Work instructions
The answer must be every line below that contains the string "group".

Source records START

Simulation summary

compound	symmetry	case	functional	electron effective mass [m_e]	experimental value
CuGaSi2O6	C2/c	on the lattice of CuAlSi2O6	DFT (PBE)	0.63	-
ordered ZnS0.25Se0.5Te0.25	Cm	-	r2SCAN meta-GGA	0.14	-
SnSiO4	P2	-	DFT (PBE)	0.49	-
tetragonal STO	-	shear strain of +1.5% between the [110] and [001] directions	DFT (PBEsol)	0.59	unstrained SrTiO3 (I4/mcm): electron mass 1.5 m_e (single crystal, quantum oscillations)
ordered Sn0.5Ge0.5S2	P2/m	shear strain of +4.5% between the [010] and [001] directions	DFT-LDA	0.34	-
Ba1 O6 Pb1 Sn2	Imm2	-	DFT (PBEsol)	0.52	-
ordered KCl0.5Br0.5	R-3m	biaxially strained by -0.5% in the (0001) plane	r2SCAN+D3(BJ)	0.41	-
Mg3Al2SnO8	Cm	-	r2SCAN meta-GGA	0.37	-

Simulation summary

Within DFT-r2SCAN, Li replacing Ga adjacent to Li replacing Ga in alpha-GaN (remark: Li_Ga–Li_Ga(-4) may not be converged) is found to have a lowest energy found relative to the nearest-neighbour configuration for defects 4.5 Å apart in charge state -4 of -0.78 eV.
a Tb3GaO6(110) slab [Cmc21] (O-terminated, with Tb beneath, from the bulk band edges) was studied in DFT-r2SCAN (remark: 4f levels left out), where its EA equals 1.2 eV.
a ThCr2Si2-type PuCo2Si2(103) slab (Co-terminated, with Si beneath) was studied in DFT-r2SCAN, where its Δz of surface Co (positive away from the slab center) equals -0.24 angstrom.
Within DFT-r2SCAN, a CaMg4Sn2(100) slab [P42/mnm] (Ca-terminated, with Mg beneath and, on the other side, Mg-terminated, with Mg and Sn beneath) is found to have a surface energy γ̄ (mean of top and bottom surfaces) of 0.81 J/m2 and a directionally averaged mean tensile surface stress f of 0.0 N/m.
The interchange of one Sn atom and one Ti atom in TiSnO4 [Cmmm] (charge: 0) was studied in DFT-r2SCAN, where its site-exchange energy for two neighboring atoms equals 0.25 eV.
The (110) surface of IrO2 [P42/mnm] (ending in O over Ir2O2) was studied in DFT-r2SCAN, where its WF equals 6.0 eV.
Sr as a dilute alloying solute in Ba2Ir3O9 [I23] was studied in DFT-r2SCAN (remark: it replaces Ba; with a chemical potential of -5.24 eV for the replaced atom), where its dissolution energy from the elemental solute equals -5.10 eV.
Ca2LaCu2Ge2 [R-3m] was studied in r2SCAN+rVV10, where its theoretical Eg (monolayer) equals 0.00 eV.
F replacing O adjacent to the H interstitial in ordered Hf0.5Zr0.5O2 [Pc] (ordered arrangement of the alloy atoms) was studied in DFT-HSE06, where its E_bind (F_O^{1+} + H_i^{1+} -> (F_O–H_i)^{2+}, positive = bound) equals -0.09 eV, its E_bind (F_O^{1+} + H_i^{1-} -> (F_O–H_i)^{0}, positive = bound) equals 0.31 eV and its E_bind (F_O^{1-} + H_i^{1-} -> (F_O–H_i)^{2-}, positive = bound) equals 0.77 eV.
a Cd2Si2As3P(101) slab [C2] (As-terminated, with Cd2Si2AsP beneath, from the bulk band edges) was studied in DFT-r2SCAN, where its EA equals 4.0 eV.
Within r2SCAN+rVV10 with HSE06 band edges, interstitial Te in BiInTe2 [R3m] (remark: further charges may be stable; The perfect crystal gains by a distortion that a defect or a carrier set off in another calculation, so it is probably unstable at 0 K, and these numbers are for the undistorted form) is found to have a charge-state transition level (2-/0) referenced to the VBM of 0.01 eV and a charge-state transition level (2-/0) under the CBM of 0.14 eV.
Zr replacing Si in 4H-SiC (Wyck. 2a, frac. coords. 0 0 0, most defect-favoring growth limit) was studied in r2SCAN with HSE06 band edges, where its formation energy with the Fermi level at midgap equals 3.26 eV.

First-principles data

Na7Co2O6 (Cc)
functional: r²SCAN+U
mean Na Bader volume: 9.0 Å^3
mean Co Bader volume: 15.8 Å^3
mean O Bader volume: 19.6 Å^3

LaY2ScSb4 (P2/m)
functional: r²SCAN+rVV10
NN Sc–Sb separation: 3.04 Å
NN Y–Sb separation: 3.05 Å
NN La–Sb separation: 3.16 Å

Sr2CoN2 (C2/m)
functional: r2SCAN
average on-site plus induced spin moment μs per Co: 2.13 μB

tetragonal Ta5VMo4 (P4/mmm)
functional: r2SCAN
atomic volume: 16.6 Å^3/atom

DFT results

## Ga$_2$TeSe in R3m, rhombohedral
DFT-r2SCAN results
calculated direct band gap: 0.877 eV
lab value: GaTe0.5Se0.5 (alloy, monoclinic, C2/m): band gap 1.8 eV (nanostructure, photoluminescence)

## GaAl3O6 in R3, +1.2% biaxial strain in the (0001) plane
DFT-PBE results
calculated direct band gap: 4.303 eV
lab value: GaAl3O6 (alloy, R-3c): band gap 7.88 eV (film, XPS energy-loss onset)

## Na$_2$ZnBr$_4$ in Pnma, orthorhombic, -0.75% (001) biaxial strain
DFT-r2SCAN results
calculated direct band gap: 4.488 eV

## In$_2$GaAl$_3$P$_2$N$_4$ in P1, triclinic, +3.6% (001) biaxial strain
rev-vdW-DF2 results
calculated direct band gap: 0.865 eV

DFT results

Q: What does B3LYP-D4/C-PCM with no outer waters give for [Ni(NH3)4(H2O)2]²⁺ in aqueous solution (octahedral triplet, two unpaired electrons)?
A: The shortest bond length from Ni to ammonia is 2.108 Å, the longest bond length from Ni to ammonia is 2.115 Å and the Ni–O(H2O) bond length is 2.202 Å.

formula	space group	case	theory	remark	result
LiYNiSi	F-43m, cubic	cell parameters taken from LiYPdSi	DFT (PBEsol)	-	lowest optical phonon at the zone centre (negative if imaginary) 130.0 cm⁻¹
tiemannite (HgSe)	-	ε_biax = +2% in the (110) plane	PBEsol+D3	-	lowest optical phonon at the zone centre (negative if imaginary) 128.2 cm⁻¹
ordered Ga0.5Al0.5Bi	I-42d, tetragonal	-	r2SCAN meta-GGA	metallic, and in good metals electrons carry most of the heat; the lattice part leaves out scattering by electrons, so may be too high	lowest optical phonon at the zone centre (negative if imaginary) 40.00 cm⁻¹; mean lattice thermal conductivity at 300 K 19.75 W/(m K); lattice thermal conductivity across the c axis at 300 K 19.79 W/(m K); mean lattice thermal conductivity at 300 K with a single isotope of each element 19.82 W/(m K)
Al6As5Sb	P3m1, trigonal	-	PET-OMat-S+D3(BJ) (machine-learned potential)	-	lowest optical phonon at the zone centre (negative if imaginary) 37.80 cm⁻¹; mean lattice thermal conductivity at 300 K 27.02 W/(m K); lattice thermal conductivity across the c axis at 300 K 31.97 W/(m K); lattice thermal conductivity along the c axis at 300 K 17.12 W/(m K); mean lattice thermal conductivity at 300 K with a single isotope of each element 27.14 W/(m K)
Gd3Te2Se	P-3m1	-	PET-OMat-S (machine-learned potential)	not the ground state	lowest optical phonon at the zone centre (negative if imaginary) 66.20 cm⁻¹
ordered Ga0.25Sc0.25In0.5N	C2/m, monoclinic	-	DFT (PBEsol)	-	lowest optical phonon at the zone centre (negative if imaginary) 94.72 cm⁻¹
Mg2BeZnSe4	I-42m, tetragonal	-	HSE06 hybrid DFT	-	lowest optical phonon at the zone centre (negative if imaginary) 84.65 cm⁻¹
YZn2Ge	P4/mmm, tetragonal	ε_biax = +1.6% in the (001) plane	PET-OMAD-S (machine-learned potential)	-	lowest optical phonon at the zone centre (negative if imaginary) 47.92 cm⁻¹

We ran DFT-LDA on sodium yttrium fluoride (11-20) (space group R-3m) (thickness t = 5.7 Å) and found that its electron affinity χ is 1.97 eV.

Source records END

Solution to this task
formula	space group	case	theory	remark	result
We ran DFT-LDA on sodium yttrium fluoride (11-20) (space group R-3m) (thickness t = 5.7 Å) and found that its electron affinity χ is 1.97 eV.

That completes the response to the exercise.